You can't fit adequite anti-ground stores into the weapons bay of the F-22A.

Lockheed designed themselves into a corner.

I'll also sumarize what CH1466 was saying about the missile system - although I admit I had to read it twice until things started registering.

What you can do is set up a meshed network of radars and launchers - all with overlapping fields of coverage. This might seem as a waste - but not really. When you illuminate a target with a radar beam - it's pretty similar to shining a flashlight on it. A missile picks up on this signature - whether it be with its own radar, or the radar of its parent, and guides itself towards that reflection of 'light'.

Now, what SARH is Semi-Active Radar Homing (or so I interpret). This is what the Aim-7 Sparrow uses. It's pretty similar to a laser-guided bomb concept. The laser can come from anywhere - from a guy on the ground, the parent aircraft, a spotting helicopter - or some idiot pointing a similar laser beam back at the plane. So, even if you destroy the laucher's parent radar system, a nearby one can still illuminate the target and guide the missile in.

This is also useful against 'stealth' aircraft - especially low-observable fighters, because the 'image' of the aircraft varries with the angle that you hit it with the radar beam. Not only that - but when you hit a conductive object with a radar (or any other electromagnetic wave), it begins to resonate at that same frequency - becoming a mini-radar emitter. This is why shape is so important in designing stealth aircraft. Now - when you have multiple radars illuminating a single target - that generates a much greater potential for a missile to acquire a substantial lock on the target.

I hope that was simple enough.... kinda long... so I don't know that I did a good job of condensing.... I just can't stand it when people don't understand... so I'm always trying to bridge that gap.
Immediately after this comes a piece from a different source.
"They agree on its sign, and span 0.63 eV (14% of ωB97M-V's).", "of_which_eV": {"zero-point": 0.02, "spin–orbit": 0.12}}, "anion's_vertical_detachment_energy": {"eV": {"ωB97M-V": 4.58, "PBE0-D3(BJ)": 4.17, "r²SCAN-D4": 3.85, "B2GP-PLYP-D3(BJ)": 4.01}, "agreement": "They agree on its sign, and span 0.73 eV (16% of ωB97M-V's).", "of_which_eV": {"spin–orbit": 0.13}}, "the_ion's_relaxation_from_the_neutral's_structure_in_ωB97M-V_eV": -0.23, "the_extra_electron's_orbital_in_the_relaxed_anion_in_ωB97M-V": {"percent_on": {"W 5d": 62, "Cl 3p": 34}, "rms_radius_Å": 1.8, "without_that_electron_it_is_a": "singlet"}}, "breaking": {"a_threshold_is": "The least energy that an electron has to bring, for two parts at rest in their lowest forms. An ion can appear later than that, since no barrier or rate of breaking is calculated, and attachment happens only at the molecule's resonances, which aren't calculated either. A negative threshold means that the step gives out energy. To break a bond into neutrals or an ion pair, an electron usually has to excite the molecule first, which can take several eV more than the energy given. Only the breaks that are listed were calculated, and another, such as one within a ligand or the loss of H2 or HX, may need less.", "breaks": [{"parts": [{"species": "WCl4(NCO)", "name": "tetrachloro(isocyanato)tungsten", "spins": {"WCl4(NCO)": "doublet", "WCl4(NCO)⁺": "singlet", "WCl4(NCO)⁻": "triplet"}, "in_ωB97M-V_eV": {"adiabatic ionisation energy": 8.56, "adiabatic electron affinity": 3.55}}, {"species": "Cl", "name": "chlorine atom", "spins": {"Cl": "doublet", "Cl⁺": "triplet", "Cl⁻": "singlet"}, "in_ωB97M-V_eV": {"adiabatic ionisation energy": 12.99, "adiabatic electron affinity": 3.59}}], "thresholds": [{"bond dissociation energy at 0 K": "WCl5(NCO) → WCl4(NCO) + Cl", "eV": {"ωB97M-V": 1.96, "PBE0-D3(BJ)": 2.29, "r²SCAN-D4": 2.59, "B2GP-PLYP-D3(BJ)": 2.45}, "agreement": "They agree on its sign, and span 0.63 eV (32% of ωB97M-V's).", "of_which_eV": {"zero-point": -0.05, "spin–orbit": -0.14}}, {"dissociative ionisation": "e⁻ + WCl5(NCO) → WCl4(NCO)⁺ + Cl + 2 e⁻", "eV": {"ωB97M-V": 10.52, "PBE0-D3(BJ)": 10.57, "r²SCAN-D4": 10.64, "B2GP-PLYP-D3(BJ)": 10.54}, "agreement": "They agree on its sign, and span 0.12 eV (1% of ωB97M-V's).", "of_which_eV": {"zero-point": -0.02, "spin–orbit": -0.06}, "dissociation_energy_of_WCl5(NCO)⁺_into_these_in_ωB97M-V_eV": 0.53}, {"dissociative ionisation": "e⁻ + WCl5(NCO) → WCl4(NCO) + Cl⁺ + 2 e⁻", "eV": {"ωB97M-V": 14.94, "PBE0-D3(BJ)": 15.27, "r²SCAN-D4": 15.62, "B2GP-PLYP-D3(BJ)": 15.33}, "agreement": "They agree on its sign, and span 0.68 eV (5% of ωB97M-V's).", "of_which_eV": {"zero-point": -0.05, "spin–orbit": -0.12}, "dissociation_energy_of_WCl5(NCO)⁺_into_these_in_ωB97M-V_eV": 4.95}, {"dissociative attachment": "e⁻ + WCl5(NCO) → WCl4(NCO)⁻ + Cl", "eV": {"ωB97M-V": -1.59, "PBE0-D3(BJ)": -1.0, "r²SCAN-D4": -0.52, "B2GP-PLYP-D3(BJ)": -0.82}, "agreement": "They agree on its sign, and span 1.07 eV (67% of ωB97M-V's).", "of_which_eV": {"zero-point": -0.07, "spin–orbit": -0.1}, "dissociation_energy_of_WCl5(NCO)⁻_into_these_in_ωB97M-V_eV": 2.81}, {"dissociative attachment": "e⁻ + WCl5(NCO) → WCl4(NCO) + Cl⁻", "eV": {"ωB97M-V": -1.63, "PBE0-D3(BJ)": -1.23, "r²SCAN-D4": -0.98, "B2GP-PLYP-D3(BJ)": -1.06}, "agreement": "They agree on its sign, and span 0.65 eV (40% of ωB97M-V's).", "of_which_eV": {"zero-point": -0.05, "spin–orbit": -0.1}, "dissociation_energy_of_WCl5(NCO)⁻_into_these_in_ωB97M-V_eV": 2.77}, {"ion pair": "e⁻ + WCl5(NCO) → WCl4(NCO)⁺ + Cl⁻ + e⁻", "eV": {"ωB97M-V": 6.93, "PBE0-D3(BJ)": 7.05, "r²SCAN-D4": 7.07, "B2GP-PLYP-D3(BJ)": 7.03}, "agreement": "They agree on its sign, and span 0.14 eV (2% of ωB97M-V's).", "of_which_eV": {"zero-point": -0.02, "spin–orbit": -0.03}}]}, {"parts": [{"species": "WCl5", "name": "tungsten pentachloride", "spins": {"WCl5": "doublet", "WCl5⁺": "singlet", "WCl5⁻": "triplet"}, "in_ωB97M-V_eV": {"adiabatic ionisation energy": 8.82, "adiabatic electron affinity": 3.58}}, {"species": "NCO", "name": "the neutral radical of the isocyanato ligand", "spins": {"NCO": "doublet", "NCO⁺": "triplet", "NCO⁻": "singlet"}, "in_ωB97M-V_eV": {"adiabatic ionisation energy": 11.67, "adiabatic electron affinity": 3.48}}], "thresholds": [{"bond dissociation energy at 0 K": "WCl5(NCO) → WCl5 + NCO", "eV": {"ωB97M-V": 2.33, "PBE0-D3(BJ)": 2.7, "r²SCAN-D4": 2.9, "B2GP-PLYP-D3(BJ)": 2.98}, "agreement": "They agree on its sign, and span 0.65 eV (28% of ωB97M-V's).", "of_which_eV": {"zero-point": -0.1, "spin–orbit": -0.09}}, {"dissociative ionisation": "e⁻ + WCl5(NCO) → WCl5⁺ + NCO + 2 e⁻", "eV": {"ωB97M-V": 11.15, "PBE0-D3(BJ)": 11.25, "r²SCAN-D4": 11.23, "B2GP-PLYP-D3(BJ)": 11.39}, "agreement": "They agree on its sign, and span 0.24 eV (2% of ωB97M-V's).", "of_which_eV": {"zero-point": -0.08, "spin–orbit": 0.02}, "dissociation_energy_of_WCl5(NCO)⁺_into_these_in_ωB97M-V_eV": 1.16}, {"dissociative ionisation": "e⁻ + WCl5(NCO) → WCl5 + NCO⁺ + 2 e⁻", "eV": {"ωB97M-V": 14.0, "PBE0-D3(BJ)": 14.42, "r²SCAN-D4": 14.63, "B2GP-PLYP-D3(BJ)": 14.69}, "agreement": "They agree on its sign, and span 0.69 eV (5% of ωB97M-V's).", "of_which_eV": {"zero-point": -0.13, "spin–orbit": -0.09}, "dissociation_energy_of_WCl5(NCO)⁺_into_these_in_ωB97M-V_eV": 4.01}, {"dissociative attachment": "e⁻ + WCl5(NCO) → WCl5⁻ + NCO", "eV": {"ωB97M-V": -1.25, "PBE0-D3(BJ)": -0.6, "r²SCAN-D4": -0.22, "B2GP-PLYP-D3(BJ)": -0.29}, "agreement": "They agree on its sign, and span 1.03 eV (82% of ωB97M-V's).", "of_which_eV": {"zero-point": -0.12, "spin–orbit": -0.03}, "dissociation_energy_of_WCl5(NCO)⁻_into_these_in_ωB97M-V_eV": 3.15}, {"dissociative attachment": "e⁻ + WCl5(NCO) → WCl5 + NCO⁻", "eV": {"ωB97M-V": -1.16, "PBE0-D3(BJ)": -0.71, "r²SCAN-D4": -0.45, "B2GP-PLYP-D3(BJ)": -0.62}, "agreement": "They agree on its sign, and span 0.71 eV (61% of ωB97M-V's).", "of_which_eV": {"zero-point": -0.08, "spin–orbit": -0.09}, "dissociation_energy_of_WCl5(NCO)⁻_into_these_in_ωB97M-V_eV": 3.24}, {"ion pair": "e⁻ + WCl5(NCO) → WCl5⁺ + NCO⁻ + e⁻", "eV": {"ωB97M-V": 7.67, "PBE0-D3(BJ)": 7.84, "r²SCAN-D4": 7.88, "B2GP-PLYP-D3(BJ)": 7.79}, "agreement": "They agree on its sign, and span 0.21 eV (3% of ωB97M-V's).", "of_which_eV": {"zero-point": -0.06, "spin–orbit": 0.02}}]}], "notes": ["In ωB97M-V the lowest dissociative ionisation here is e⁻ + WCl5(NCO) → WCl4(NCO)⁺ + Cl + 2 e⁻, at 10.52 eV. It's the lowest in the other methods too.", "In ωB97M-V the lowest dissociative attachment here is e⁻ + WCl5(NCO) → WCl4(NCO) + Cl⁻, at -1.63 eV. It's the lowest in the other methods too."]}, "structures": [{"species": "WCl5(NCO)", "spin": "singlet", "in_ωB97X-D3(BJ)": {"parts": [{"part": "W", "count": 1, "Hirshfeld_charge_e": 0.63}, {"part": "Cl", "count": 5, "distances_Å": {"W–Cl": 2.279}, "Hirshfeld_charge_e": -0.11}, {"part": "NCO", "count": 1, "distances_Å": {"W–N": 1.923}, "Hirshfeld_charge_e": -0.11}], "angles_degrees": {"Cl–W–Cl": [90, 180], "Cl–W–N": [90, 180]}, "zero_point_energy_eV": 0.56, "atoms_Å": "W 0.000 0.000 0.000; Cl -1.365 -0.311 -1.798; Cl -1.391 -1.279 1.280; Cl -1.182 1.865 0.579; Cl 1.186 -1.865 -0.572; Cl 1.398 1.279 -1.274; O 2.580 0.606 3.371; C 1.882 0.440 2.463; N 1.153 0.265 1.517"}}, {"species": "WCl5(NCO)⁺", "spin": "doublet", "⟨S²⟩_in_ωB97M-V": 0.76, "starts_relaxed": {"by the learned potential": 20, "by DFT": 3}, "in_ωB97X-D3(BJ)": {"parts": [{"part": "W", "count": 1, "Hirshfeld_charge_e": 0.65, "Hirshfeld_spin": 0.01}, {"part": "Cl", "count": 2, "distances_Å": {"W–Cl": 2.44}, "Hirshfeld_charge_e": 0.08, "Hirshfeld_spin": 0.5}, {"part": "Cl", "count": 2, "distances_Å": {"W–Cl": 2.195}, "Hirshfeld_charge_e": 0.08, "Hirshfeld_spin": 0.0}, {"part": "Cl", "count": 1, "distances_Å": {"W–Cl": 2.241}, "Hirshfeld_charge_e": 0.0, "Hirshfeld_spin": 0.0}, {"part": "NCO", "count": 1, "distances_Å": {"W–N": 1.882}, "Hirshfeld_charge_e": 0.05, "Hirshfeld_spin": 0.0}], "angles_degrees": {"Cl–W–Cl": [63, 85, 93, 95, 108, 157, 158], "Cl–W–N": [85, 93, 94, 169]}, "zero_point_energy_eV": 0.572, "atoms_Å": "W 0.000 0.000 0.000; Cl 2.432 -0.170 -0.107; Cl -0.188 -1.280 1.773; Cl 1.126 1.193 -1.806; Cl -2.020 0.621 -0.595; Cl -0.003 -1.745 -1.406; O 1.222 3.571 1.865; C 0.788 2.602 1.446; N 0.307 1.559 1.009"}}, {"species": "WCl5(NCO)⁻", "spin": "doublet", "⟨S²⟩_in_ωB97M-V": 0.75, "starts_relaxed": {"by the learned potential": 20, "by DFT": 2}, "in_ωB97X-D3(BJ)": {"parts": [{"part": "W", "count": 1, "Hirshfeld_charge_e": 0.5, "Hirshfeld_spin": 0.77}, {"part": "Cl", "count": 1, "distances_Å": {"W–Cl": 2.304}, "Hirshfeld_charge_e": -0.2, "Hirshfeld_spin": -0.01}, {"part": "Cl", "count": 4, "distances_Å": {"W–Cl": 2.343}, "Hirshfeld_charge_e": -0.25, "Hirshfeld_spin": 0.06}, {"part": "NCO", "count": 1, "distances_Å": {"W–N": 1.97}, "Hirshfeld_charge_e": -0.29, "Hirshfeld_spin": -0.01}], "angles_degrees": {"Cl–W–Cl": [90, 91, 178], "Cl–W–N": [89, 180]}, "zero_point_energy_eV": 0.536, "atoms_Å": "W 0.000 0.000 0.000; Cl -1.372 -0.331 -1.822; Cl -1.409 -1.301 1.346; Cl -1.199 1.920 0.603; Cl 1.242 -1.911 -0.545; Cl 1.452 1.312 -1.289; O 2.635 0.582 3.393; C 1.912 0.432 2.480; N 1.177 0.281 1.554"}}], "notes_on_the_results": {"doubts": ["ωB97M-V lies 0.65 eV outside the other functionals' range for e⁻ + WCl5(NCO) → WCl5⁻ + NCO (and over 0.3 eV for the vertical electron affinity, the adiabatic electron affinity, the anion's vertical detachment energy and 7 more thresholds), so the main value is unsure. In smaller compounds of transition metals where it did so, CCSD(T) usually lay towards the others."]}, "run_times": ["ωB97X-D3(BJ) relaxations of a neutral species, with its vibrations, and its single points in four functionals and with spin–orbit coupling, and its ions at that structure, its Hartree–Fock orbitals and its dipole in small fields, in PySCF, 3 runs (6 to 9 atoms): 1,777 to 3,983 s each on 8 vCPUs (AMD EPYC).", "search over the ions' shapes, conformers and spins, with the learned potential OrbMol-v2, 4 runs (3 to 9 atoms): 12 to 41 s each on 4 vCPUs (AMD EPYC).", "ωB97X-D3(BJ) relaxations of a cation, with its vibrations, and its single points in four functionals and with spin–orbit coupling, in PySCF, 3 runs (6 to 9 atoms): 1,019 to 3,277 s each on 8 vCPUs (AMD EPYC).", "ωB97X-D3(BJ) relaxations of an anion, with its vibrations, and its single points in four functionals and with spin–orbit coupling, in PySCF, 3 runs (6 to 9 atoms): 2,542 to 5,214 s each on 8 vCPUs (AMD EPYC).", "search over shapes, conformers and spins, with the learned potential OrbMol-v2 (8 atoms): 32 s on 4 vCPUs (AMD EPYC).", "ωB97X-D3(BJ) relaxations of a neutral species, with its vibrations, and its single points in four functionals and with spin–orbit coupling, and its ions at that structure, its Hartree–Fock orbitals and its dipole in small fields, in PySCF, 2 runs (1 to 3 atoms): 20 to 92 s each on 4 vCPUs (AMD EPYC).", "ωB97X-D3(BJ) relaxations of a cation, with its vibrations, and its single points in four functionals and with spin–orbit coupling, in PySCF, 2 runs (1 to 3 atoms): 14 to 102 s each on 4 vCPUs (AMD EPYC).", "ωB97X-D3(BJ) relaxations of an anion, with its vibrations, and its single points in four functionals and with spin–orbit coupling, in PySCF, 2 runs (1 to 3 atoms): 13 to 67 s each on 4 vCPUs (AMD EPYC)."]}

This is also a very valid point as radars become much smaller and more controlable. A few radars mounted in the back of recon chassis could provide ample illumination of a B-2 for a tow-behind launcher.

You'd need a good quality missile and ensure the seekers were good, as well as have well-trained people operating the radars and who also know how to focus the beam down to maximize the return intensity.... IE - the radars of the Aegis cruisers can be focussed down into a beam that is 0.5 x 0.5 degrees to provide extremely accurate targeting data...... it also works nice to cook pilots in their planes if other defense systems are failing.